Bodies Corporate and the obligation to act reasonably

13 October 2016

by Ben Seccombe – Partner & co written by Max Walker

The concept of ‘reasonableness’ and what amounts to acting ‘reasonably’ are questions that often vex bodies corporate, committees and lot owners.

This week the High Court handed down its judgment in the matter of Ainsworth & Ors v Albrecht & Anor. In doing so, it clarified the test that will determine whether a lot owner who has dissented to a motion has acted reasonably. Mahoneys acted for the respondent to the appeal.

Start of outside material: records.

In 8.075 2.59 8.484
O 6.056 1.913 8.643
Ga 4.391 2.738 8.554
O 10.102 9.085 8.678
In 0.225 3.097 8.774
Zn 8.484 5.567 8.995
O 3.251 1.258 9.122
O 4.189 8.389 9.073
O 5.99 6.163 9.221
Ga 3.828 10.296 9.243
O 1.926 9.824 9.373
O 9.407 3.865 9.63
Zn 2.259 7.654 9.599
O 10.832 1.254 9.723
In 6.32 8.198 9.654
O 1.718 3.914 9.972
O 5.572 10.513 9.967
In 9.292 10.899 9.975
Zn 1.55 0.572 10.107
Ga 4.683 5.29 10.165
Ga 10.006 7.925 10.19
O 8.344 7.076 10.263
O 4.573 3.41 10.402
O 0.527 6.965 10.44
Zn 6.063 1.432 10.597
O 8.025 1.519 10.615
O 3.229 6.394 10.726
Ga 2.881 2.975 11.14
O 9.823 9.395 11.372
In 9.275 2.832 11.601
In 1.262 5.342 11.574
O 2.194 1.376 11.714
O 3.403 9.316 11.825
O 5.48 5.91 11.937
Zn 7.572 6.205 11.92
Ga 4.261 7.504 11.915
O 5.922 8.501 11.901
O 0.033 3.643 12.178
Zn 5.04 10.379 12.187
O 5.234 1.299 12.34
O 2.808 4.169 12.525
O 8.221 4.489 12.454
O 10.149 1.14 12.882
Ga 0.993 1.256 13.081
Zn 4.316 4.957 13.248
O 8.358 7.708 13.219
Ga 9.856 8.898 13.151
Ga 2.332 9.052 13.309
O 3.308 7.268 13.467
O 0.604 8.209 13.481
Ga 6.738 8.454 13.626
O 0.659 5.529 13.706
Ga 5.952 2.059 13.798
Al 0.113 3.906 13.916
O 1.595 10.715 13.897
O 7.781 2.202 13.969
O 5.889 3.934 14.11
Al 7.959 4.016 14.11
O 6.311 10.18 14.059
O 1.079 2.524 14.411
Al 0.71 6.91 14.702
O 9.63 9.879 14.682
In 9.342 0.992 14.84
O 9.611 3.786 14.893
O 5.762 7.528 15.022
O 3.213 9.175 15.093
O 7.565 5.492 15.162
O 4.152 5.614 15.302
Al 3.716 7.429 15.279
Al 5.829 5.188 15.446
O 5.375 1.413 15.484
Al 2.034 10.389 15.595
O 10.301 7.148 15.727
Al 6.253 10.862 15.668
O 2.059 6.71 15.771
O 3.146 3.334 15.921
Al 1.496 2.44 16.165
Al 2.555 5.004 16.155
Al 8.719 6.454 16.166
Al 9.97 8.904 16.159
O 7.867 0.229 16.251
O 8.252 8.226 16.322
O 2.34 0.898 16.368
O 0.661 9.555 16.377
O 10.611 1.78 16.539
Al 4.631 2.679 16.543
O 0.8 4.177 16.468
Al 6.51 8.051 16.557
Al 9.931 3.513 16.719
O 5.801 4.069 16.86
O 5.731 9.628 16.865
O 8.119 2.7 17.222
O 8.965 5.059 17.248
O 4.092 7.614 17.295
Al 7.371 4.213 17.676
O 6.78 6.726 17.66
Al 7.909 1.061 17.794
O 2.89 10.09 17.841
O 2.725 5.155 17.931
Al 4.354 9.236 17.893
O 4.316 1.891 18.049
Al 1.168 9.458 18.091
Al 2.7 0.932 18.235
O 1.608 2.43 18.167
Al 2.99 6.794 18.437
O 10.335 8.894 18.369
O 10.307 3.369 18.548
Al 1.238 4.219 18.504
Al 10.882 1.656 18.61
O 1.567 7.819 18.632
O 0.882 0.084 18.835
O 6.509 0.522 18.756
O 9.3 0.57 18.753
O 0.185 5.605 18.839
Al 9.508 4.927 19.242
Al 7.477 7.222 19.225
Al 10.858 7.276 19.197
O 9.105 6.739 19.327
O 7.742 9.098 19.343
O 7.613 4.519 19.374
Al 9.342 9.92 19.429
Al 5.143 1.477 19.569
O 4.804 9.268 19.654
O 3.517 0.668 19.975
Al 6.408 10.081 20.034
O 3.697 6.648 20.08
O 1.889 4.201 20.328
O 5.903 2.922 20.428
O 6.274 6.523 20.356
O 0.356 1.805 20.465
Al 0.689 0.061 20.693
Al 6.352 4.709 20.66
O 1.835 9.642 20.763
O 9.818 4.642 20.983
O 0.08 7.384 20.955
Al 3.552 10.157 20.972
O 10.091 10.234 21.014
O 5.94 0.48 21.068
Al 2.97 5.4 21.099
Al 5.039 7.594 21.09
Al 1.221 2.969 21.407
O 6.395 8.936 21.521
Al 6.652 1.95 21.737
O 4.351 4.541 21.781
Al 0.071 5.728 21.824
Al 1.531 8.112 21.757
O 3.627 8.53 21.907
O 1.86 6.313 22.141
O 8.263 2.416 22.258
O 7.186 4.86 22.276
O 2.587 2.332 22.421
O 0.859 0.266 22.484
Al 8.889 4.237 22.463
O 0.508 3.988 22.649
O 3.837 10.93 22.721
Al 4.018 3.247 22.903
O 5.118 6.855 22.909
Al 7.251 9.46 22.931
Al 10.43 10.151 22.878
O 5.505 2.216 23.106
O 9.753 5.933 23.065
O 8.956 9.039 23.134
Al 2.34 0.747 23.224
O 0.63 8.749 23.24
O 7.193 0.215 23.308
Al 5.359 0.322 23.606
Al 6.412 5.834 23.554
Al 4.176 8.226 23.563
Al 8.511 1.553 23.834
Al 9.24 7.396 23.82
O 5.633 9.296 24.045
O 7.474 7.201 24.147
O 9.922 0.513 24.166
O 9.325 3.565 24.203
Al 0.102 3.889 24.335
O 3.931 3.394 24.65
O 2.869 8.198 24.687
O 2.082 0.497 24.9
O 6.277 4.691 24.894
Al 1.012 8.397 24.985
Al 5.659 2.817 25.087
O 7.458 2.116 25.202
O 0.948 5.158 25.181
O 5.172 0.914 25.274
O 10.201 7.622 25.267
Al 6.539 8.258 25.263
O 0.566 2.547 25.359
Al 0.38 0.726 25.471

A periodic cell (Al52Ga20In20O157Zn20, charge +2), relaxed in HSE06:
269
Lattice="11 0 0 0 11 0 0 0 25.6374" pbc="T T T"
Al 0.368 1.067 0.005
O 10.97 10.1 0.145
O 7.481 9.566 0.236
Ga 8.463 3.579 0.416
O 5.636 7.277 0.369
Zn 3.547 0.556 0.542
In 2.606 3.932 0.523
Zn 6.67 0.242 0.589
Ga 5.68 5.392 0.928
O 1.434 7.649 0.882
O 5.862 3.368 1.135
In 3.636 7.576 1.064
In 9.267 9.115 1.119
O 8.836 5.221 1.151
O 3.827 5.438 1.227
In 10.777 6.226 1.236
Zn 1.35 9.565 1.45
O 3.261 9.799 1.46
O 3.197 2.204 1.631
O 9.279 2.565 1.713
O 0.525 1.057 1.812
Zn 0.127 2.991 1.994
O 0.996 4.692 2.05
O 5.576 0.372 2.217
Ga 5.627 2.183 2.482
O 8.79 10.59 2.548
O 9.59 7.526 2.592
O 6.312 5.724 2.771
Zn 8.326 5.803 2.986
O 4.295 7.779 3.047
Ga 10.391 0.317 3.051
O 0.429 9.718 3.34
Ga 2.796 2.046 3.411
In 4.201 9.963 3.378
Zn 8.766 2.823 3.567
O 7.04 2.058 3.706
O 1.077 6.804 3.653
O 4.525 2.763 3.881
Zn 5.009 4.761 3.915
Ga 1.383 4.97 3.912
Ga 10.741 8.039 3.948
O 1.384 3.045 4.023
O 2.881 0.416 4.178
In 7.382 10.971 4.166
O 9.264 4.532 4.251
Zn 2.897 7.171 4.252
In 6.009 7.437 4.287
O 5.979 9.496 4.335
O 10.068 1.434 4.49
O 3.204 5.203 4.543
O 7.866 6.94 5.014
Zn 1.557 10.185 4.965
O 2.957 8.879 5.101
Ga 5.704 2.478 5.45
O 6.188 4.277 5.459
O 8.705 10.092 5.547
Zn 0.131 3.01 5.615
O 10.636 8.172 5.74
O 0.89 4.958 5.828
In 8.241 5.043 5.949
O 6.636 0.999 5.955
O 5.03 6.891 6.097
In 2.821 4.163 6.426
In 9.786 0.559 6.486
O 4.163 2.422 6.572
In 8.655 8.254 6.58
Zn 0.292 6.585 6.699
O 0.823 10.758 6.695
In 3.854 8.364 6.905
Zn 2.782 0.999 7.035
O 9.777 2.635 7.033
O 1.52 2.597 7.085
O 9.408 6.335 7.345
O 4.192 10.459 7.259
Zn 5.656 5.476 7.377
O 1.733 7.731 7.606
In 6.4 10.874 7.654
O 7.429 4.466 7.771
O 7.066 8.863 7.819
Ga 0.827 9.35 7.914
O 4.029 4.566 8.041
O 8.464 0.457 8.154
In 8.105 2.583 8.48
Ga 4.447 2.755 8.542
O 6.108 1.915 8.658
O 10.159 9.093 8.7
In 0.264 3.031 8.769
Zn 8.577 5.539 8.996
O 4.198 8.375 8.99
O 3.333 1.228 9.074
Ga 3.895 10.284 9.141
O 5.953 6.156 9.284
O 2 9.821 9.33
O 10.977 1.132 9.56
O 9.441 3.804 9.621
Zn 2.291 7.646 9.575
In 6.281 8.186 9.633
O 5.679 10.427 9.799
O 1.705 3.899 9.975
In 9.398 10.918 9.98
Zn 1.685 0.557 10.134
O 8.378 7.053 10.245
Ga 10.024 7.926 10.199
O 4.562 3.448 10.366
Ga 4.733 5.308 10.353
O 0.538 6.955 10.422
Zn 6.154 1.277 10.56
O 8.108 1.479 10.612
O 3.252 6.441 10.752
Ga 2.906 3.03 11.165
O 9.781 9.393 11.368
In 1.262 5.335 11.569
O 2.208 1.437 11.727
In 9.199 2.843 11.698
Zn 7.587 6.233 11.944
O 5.897 8.498 11.905
O 3.387 9.323 11.867
O 5.477 5.934 12.039
Ga 4.236 7.497 12
O 10.99 3.653 12.164
O 5.291 1.228 12.267
Zn 4.971 10.352 12.341
O 2.894 4.274 12.494
O 8.166 4.501 12.477
O 10.154 1.135 12.87
Ga 0.982 1.314 13.084
O 8.326 7.745 13.222
Ga 9.832 8.925 13.168
Ga 2.308 9.09 13.344
Zn 4.405 4.892 13.459
O 3.282 7.322 13.549
O 0.589 8.243 13.451
Ga 5.956 2.03 13.74
O 0.643 5.54 13.652
Ga 6.696 8.441 13.654
O 7.804 2.172 13.907
Al 0.03 3.941 13.902
O 1.582 10.766 13.9
O 5.893 3.821 14.081
Al 7.774 4.037 14.135
O 6.181 10.151 14.076
O 1.069 2.602 14.386
Al 0.725 6.918 14.636
O 9.605 9.869 14.715
In 9.291 0.965 14.832
O 9.531 3.883 14.882
O 3.158 9.219 15.141
O 7.467 5.547 15.165
O 5.78 7.621 15.158
O 5.301 1.459 15.443
O 4.188 5.69 15.433
Al 3.634 7.477 15.363
O 10.322 7.145 15.645
Al 1.982 10.439 15.602
Al 6.086 10.899 15.656
O 2.005 6.685 15.779
O 3.107 3.36 15.935
Al 5.86 5.755 15.979
Al 8.773 6.399 16.031
Al 1.435 2.435 16.149
O 7.718 0.195 16.213
Al 2.528 5.006 16.191
Al 9.995 8.871 16.192
O 8.301 8.154 16.326
O 2.343 0.926 16.383
O 10.565 1.778 16.417
O 0.648 9.599 16.398
Al 4.652 2.791 16.508
O 0.747 4.142 16.516
Al 6.612 8.284 16.638
Al 9.896 3.481 16.687
O 5.792 4.169 16.914
O 5.584 9.707 16.904
O 8.082 2.669 17.136
O 8.931 5.06 17.219
O 3.913 7.652 17.348
O 6.554 6.735 17.509
Al 7.383 4.153 17.643
Al 7.791 1.057 17.733
O 4.359 1.973 18.045
O 2.615 5.134 17.958
Al 4.252 9.239 17.971
O 2.807 10.153 17.972
Al 1.078 9.516 18.131
Al 2.78 1.014 18.221
O 1.512 2.333 18.237
O 10.198 8.842 18.225
Al 2.789 6.791 18.421
Al 1.118 4.178 18.498
O 9.193 0.575 18.622
O 10.255 3.335 18.555
Al 10.807 1.598 18.744
O 1.435 7.872 18.666
O 6.483 0.541 18.841
O 0.112 5.624 18.842
O 7.512 9.045 18.933
O 0.575 10.953 19.021
Al 7.351 7.19 19.116
Al 9.45 4.945 19.226
Al 10.745 7.297 19.195
Al 9.142 9.893 19.18
O 7.598 4.528 19.318
O 8.991 6.758 19.299
Al 5.131 1.509 19.623
O 4.788 9.172 19.748
O 3.518 0.678 19.94
O 3.499 6.573 20.045
Al 6.391 10.073 20.041
O 6.133 6.491 20.207
O 1.732 4.127 20.321
O 5.966 2.904 20.463
O 0.17 1.701 20.637
Al 6.378 4.687 20.62
Al 4.809 7.459 20.915
O 1.683 9.678 20.886
O 9.566 10.23 20.898
Al 0.317 10.915 20.892
O 9.767 4.71 20.968
O 0.003 7.45 20.96
Al 3.415 10.201 20.991
Al 2.83 5.301 21.077
O 5.824 0.464 21.162
Al 1.077 2.938 21.448
O 7.01 9.16 21.417
Al 6.725 1.911 21.799
O 4.194 4.469 21.762
Al 10.99 5.781 21.782
Al 1.484 8.104 21.791
O 3.538 8.501 21.844
O 1.767 6.282 22.121
O 7.192 4.936 22.203
Al 8.294 9.963 22.211
O 8.311 2.567 22.283
O 2.44 2.274 22.442
Al 8.882 4.32 22.48
O 0.673 0.018 22.699
O 0.413 4.02 22.661
O 5.184 6.889 22.668
O 3.707 10.925 22.691
Al 3.947 3.157 22.869
O 7.451 0.362 23.098
O 5.508 2.245 23.071
O 9.749 6.004 23.081
Al 2.214 0.698 23.246
Al 5.417 0.16 23.398
Al 4.246 8.177 23.431
O 9.318 9.172 23.399
Al 6.424 5.903 23.462
O 0.867 8.461 23.508
Al 8.591 1.712 23.858
Al 9.203 7.437 23.901
Al 10.832 9.999 23.947
O 7.461 7.242 24.049
O 5.428 9.367 24.008
O 9.334 3.703 24.297
O 10.013 0.881 24.439
Al 0.085 4.127 24.353
O 3.903 3.365 24.613
O 3.158 7.579 24.603
Al 1.426 7.287 24.737
O 6.225 4.754 24.798
O 1.978 0.613 24.953
Al 5.67 2.843 24.974
O 0.906 5.569 24.986
Al 6.539 8.397 25.034
O 5.187 0.888 25.086
O 7.454 2.187 25.181
O 0.728 2.929 25.494
O 9.923 7.576 25.472

A periodic cell (Al52Ga20In20O157Zn20, charge +1, net moment 1 μB), relaxed in HSE06:
269
Lattice="11 0 0 0 11 0 0 0 25.6374" pbc="T T T"
O 7.576 9.492 0.243
O 0.247 9.924 0.202
Ga 8.329 3.76 0.275
In 2.563 3.987 0.457
Zn 3.487 0.591 0.648
O 5.646 7.27 0.567
Zn 6.841 0.228 0.664
O 8.946 5.35 1.049
In 3.566 7.589 1.015
O 1.429 7.729 1.024
Ga 5.659 5.362 1.069
In 10.949 6.152 1.14
In 9.41 9.093 1.072
O 5.778 3.285 1.222
O 3.809 5.464 1.193
O 3.026 2.257 1.613
O 9.09 2.699 1.6
Zn 0 2.896 1.612
O 3.334 9.845 1.553
O 0.378 0.958 1.708
Zn 1.456 9.689 1.799
O 0.916 4.497 2.161
O 5.788 0.314 2.327
O 9.671 7.532 2.51
O 8.805 10.571 2.492
Ga 5.814 2.13 2.588
O 6.358 5.627 2.832
Zn 8.431 5.81 2.917
O 4.299 7.737 3.034
Ga 10.37 0.302 3.085
Ga 2.841 2.05 3.42
In 4.264 9.905 3.448
Zn 8.864 2.872 3.51
O 0.414 9.727 3.466
O 1.086 6.738 3.65
O 7.179 2.06 3.81
O 4.595 2.679 3.888
Ga 1.361 4.895 3.949
Ga 10.759 7.979 3.944
Zn 5.011 4.695 3.986
O 2.881 0.363 4.082
In 7.385 10.926 4.145
O 9.292 4.574 4.243
Zn 2.9 7.136 4.236
O 1.632 3.031 4.345
In 6.007 7.366 4.288
O 6.017 9.419 4.402
O 10.123 1.469 4.476
O 3.22 5.199 4.545
O 7.884 6.926 5.001
Zn 1.612 10.193 5.025
O 2.975 8.845 5.11
Ga 5.691 2.421 5.521
O 6.176 4.218 5.513
O 8.755 10.085 5.502
Zn 0.136 2.987 5.673
O 10.63 8.124 5.731
O 6.569 0.896 5.942
O 0.867 4.945 5.865
In 8.244 5.03 5.943
O 5.048 6.859 6.114
In 2.792 4.069 6.374
In 9.78 0.558 6.478
O 4.129 2.344 6.591
In 8.654 8.245 6.566
Zn 0.284 6.564 6.724
O 0.831 10.754 6.723
In 3.862 8.32 6.926
O 9.739 2.614 7.025
Zn 2.728 0.966 7.13
O 1.492 2.567 7.183
O 4.146 10.417 7.293
Zn 5.637 5.426 7.385
O 9.394 6.326 7.359
O 1.734 7.722 7.612
In 6.372 10.836 7.673
O 7.433 4.449 7.771
O 7.066 8.834 7.815
Ga 0.83 9.335 7.93
O 3.998 4.518 8
O 8.447 0.435 8.136
In 8.091 2.567 8.488
Ga 4.419 2.739 8.558
O 6.089 1.904 8.654
O 10.144 9.073 8.661
In 0.256 3.03 8.824
Zn 8.559 5.523 9
O 4.199 8.347 9.02
O 3.332 1.194 9.127
Ga 3.888 10.246 9.184
O 5.927 6.13 9.277
O 1.983 9.793 9.362
O 10.972 1.112 9.58
O 9.435 3.791 9.62
Zn 2.275 7.619 9.581
In 6.295 8.156 9.648
O 5.696 10.402 9.788
O 1.699 3.906 10.004
In 9.379 10.909 9.96
Zn 1.671 0.523 10.182
O 8.348 7.052 10.228
Ga 10.002 7.906 10.155
O 4.537 3.447 10.371
Ga 4.717 5.305 10.37
O 0.511 6.939 10.404
Zn 6.144 1.254 10.561
O 8.101 1.474 10.59
O 3.234 6.441 10.773
Ga 2.887 3.022 11.182
O 9.771 9.376 11.318
In 1.248 5.348 11.595
In 9.206 2.826 11.696
O 2.2 1.428 11.755
O 5.901 8.488 11.938
O 3.388 9.361 11.894
O 5.464 5.934 12.031
Zn 7.565 6.243 11.964
Ga 4.236 7.524 12
O 10.969 3.694 12.171
O 5.276 1.228 12.258
O 8.159 4.494 12.413
Zn 5.004 10.339 12.414
O 2.864 4.262 12.509
O 10.171 1.15 12.85
Ga 0.997 1.293 13.129
Ga 9.811 8.902 13.105
O 8.311 7.729 13.204
Zn 4.37 4.903 13.436
Ga 2.295 9.101 13.374
O 3.287 7.335 13.54
O 0.564 8.244 13.456
Ga 5.944 2.047 13.724
O 0.631 5.562 13.681
Ga 6.698 8.413 13.747
O 7.796 2.177 13.837
Al 0.027 3.957 13.916
O 5.896 3.853 14.037
O 1.541 10.75 13.965
Al 7.793 4.035 14.075
O 6.261 10.163 14.062
O 1.047 2.609 14.392
O 9.515 9.906 14.592
Al 0.68 6.938 14.679
In 9.318 1.035 14.806
O 9.515 3.821 14.858
O 7.505 5.543 15.052
O 5.761 7.577 15.205
O 3.099 9.2 15.153
Al 3.668 7.479 15.349
O 5.33 1.426 15.401
O 4.152 5.667 15.376
O 10.23 7.192 15.63
Al 1.94 10.412 15.699
Al 6.205 10.903 15.657
Al 5.859 5.617 15.813
O 2.002 6.728 15.782
O 3.093 3.367 15.921
Al 9.846 8.932 16.041
Al 8.665 6.447 16.077
O 7.844 0.261 16.22
Al 1.423 2.499 16.16
Al 2.522 5.027 16.163
O 2.251 0.963 16.375
O 8.211 8.206 16.359
O 0.467 9.631 16.42
O 10.551 1.834 16.467
Al 4.606 2.699 16.483
O 0.733 4.226 16.457
Al 9.866 3.537 16.692
O 5.762 4.044 16.796
O 5.556 9.728 16.779
Al 6.522 8.18 16.897
O 8.093 2.751 17.224
O 8.936 5.084 17.207
O 6.66 6.354 17.346
O 3.992 7.664 17.312
Al 7.302 4.254 17.621
Al 7.919 1.106 17.761
Al 4.228 9.316 17.844
O 2.727 10.117 17.768
O 2.623 5.212 17.929
O 4.306 1.859 17.997
Al 0.979 9.536 18.134
Al 2.65 0.988 18.227
O 1.552 2.49 18.179
Al 2.782 6.881 18.37
O 10.28 3.437 18.548
Al 1.143 4.29 18.497
O 1.376 7.895 18.617
O 10.191 9.036 18.586
O 6.52 0.486 18.657
Al 10.884 1.749 18.712
O 6.772 8.462 18.687
O 9.306 0.756 18.79
O 0.845 0.145 18.918
O 0.105 5.693 18.89
Al 7.223 6.74 19.098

The decision also gives some guidance about what is meant by the general concept of reasonableness. However, in the context of bodies corporate, it will be most relevant when deciding whether a motion considered at a general meeting has failed because of ‘unreasonable’ opposition.

The facts

In Ainsworth, a lot owner wanted to combine two decks on the same level of a two-storey dwelling in a community titles scheme. Because the proposal involved the lot owner acquiring exclusive use of the airspace between the existing decks, a resolution without dissent was required. A motion to that effect was submitted to the body corporate at an extraordinary general meeting.

At this meeting on 10 August 2012, seven lot owners voted against the motion and it was defeated. The lot owner applied for adjudication to the Office of the Commissioner for Body Corporate and Community Management. The adjudicator granted the application and ordered that effect be given to the motion. That decision was challenged in QCAT, where it was overturned. QCAT’s decision was subsequently overturned by the Court of Appeal and the Adjudicator’s decision reinstated. The dissenting owners appealed to the High Court.

The legislation

Central to the case are two provisions of the Body Corporate and Community Management Act (BCCMA), namely sections 94(2) and 276 (and, by extension, item 10 in schedule 5).
Section 94(2) confers on bodies corporate an obligation to act reasonably in everything they do when administering common property and body corporate assets, enforcing the community management statement and carrying out the functions given to bodies corporate under the BCCMA.

Section 276 empowers adjudicators to make orders to resolve disputes. Item 10 of Schedule 5 gives them a specific power to give effect to a resolution without dissent, which has otherwise failed due to opposition that in the circumstances is considered ‘unreasonable’.

The decision

In Ainsworth, the parties spent much time and effort obtaining opposing reports from experts (architects, valuers etc.) with a view to demonstrating that, on balance, the position adopted by the other side was wrong and, therefore, unreasonable.

The High Court determined that when deciding whether to override the failure of lot owners to pass a resolution (one that needed to be passed without dissent), it is ‘no part of the function of the adjudicator … to seek to strike a reasonable balance between competing positions’ and that the adjudicator should instead focus on whether the opposition from the dissenting lot owners was unreasonable.

The ‘unreasonableness’ that the Adjudicator needs to concern themselves with is that of the opposing lot owners having regard for each other’s (property) interests under the community titles scheme.

The key findings of the High Court are:

  • There is nothing in the BCCMA that suggests an adjudicator may require a lot owner to assist another lot owner, at least where enhancing the proponent’s interest may reasonably be viewed as adverse to their own.
  • Even where common property is of no use to anyone other than the lot owner seeking the enhancement, another lot owner will not be acting unreasonably if they insist on conserving their interest in that common property – if for no other reason than that he or she may reasonably expect to be offered something in return for agreeing to part with it.
  • Dissenting lot owners are not required to act altruistically or sympathetically to the lot owner proposing the motion at the expense of their own (reasonably calculated) interests.
  • If the proposal creates reasonable apprehension (in the mind of a dissenting lot owner) that it will adversely affect his or her property rights, a dissenting vote will not be seen as unreasonable.

Matters seen to adversely affect lot owners’ property rights (and therefore determined to be a reasonable basis for opposition) include:

  • appropriating part of the common property of another lot owner for no return (payment)
  • altering features of the common property that existed when an objecting lot owner acquired his or her lot
  • the risk of interfering with the tranquillity or privacy of an objecting lot owner.

The High Court considered that once grounds of opposition raised questions about which there may be a difference of opinion among reasonable minds, it is impossible to see how that opposition could be determined unreasonable.

The High Court, while being careful to clarify that it was not an exhaustive list of circumstances, indicated that opposition might be seen as unreasonable where:

  • the opposition could not, on any rational view, adversely affect the material enjoyment of an opponent’s property rights
  • the opposition is prompted by spite, ill will or a bid for attention

While the decision provides helpful guidance on the provisions of the BCCMA, it is important to note that the facts of this case involved a particular type of resolution (one required to be without dissent and which involved granting exclusive use of common property to a lot owner) and a specific Adjudicator’s power (only applicable where “a resolution without dissent was not passed because of opposition that in the circumstances is unreasonable”). Care should be taken to consider the types of resolution involved and the specific Adjudicator’s power that applies.